- _Requirement_:
Using the entries that follow, report the number of lines that include the string "diffraction", without any other text.

Dataset entries
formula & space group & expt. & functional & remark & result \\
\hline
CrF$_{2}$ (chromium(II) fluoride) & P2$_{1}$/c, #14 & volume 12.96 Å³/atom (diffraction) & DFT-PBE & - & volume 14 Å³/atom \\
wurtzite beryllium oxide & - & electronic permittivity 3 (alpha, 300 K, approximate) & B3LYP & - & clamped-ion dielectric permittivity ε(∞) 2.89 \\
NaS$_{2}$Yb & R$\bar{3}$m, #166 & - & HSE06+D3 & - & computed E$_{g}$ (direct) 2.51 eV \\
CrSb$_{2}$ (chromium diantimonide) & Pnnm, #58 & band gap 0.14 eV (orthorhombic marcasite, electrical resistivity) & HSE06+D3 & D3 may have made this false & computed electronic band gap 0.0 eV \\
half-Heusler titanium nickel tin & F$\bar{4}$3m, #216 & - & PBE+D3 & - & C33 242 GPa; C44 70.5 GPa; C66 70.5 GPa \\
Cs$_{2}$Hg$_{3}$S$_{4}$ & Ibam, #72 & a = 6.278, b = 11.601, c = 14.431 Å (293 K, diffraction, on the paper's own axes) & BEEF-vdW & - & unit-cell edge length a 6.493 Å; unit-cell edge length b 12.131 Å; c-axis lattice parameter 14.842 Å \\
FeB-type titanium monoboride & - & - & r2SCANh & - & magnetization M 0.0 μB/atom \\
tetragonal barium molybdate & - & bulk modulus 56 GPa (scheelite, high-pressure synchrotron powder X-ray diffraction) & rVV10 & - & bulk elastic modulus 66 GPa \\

- _Task output_:
3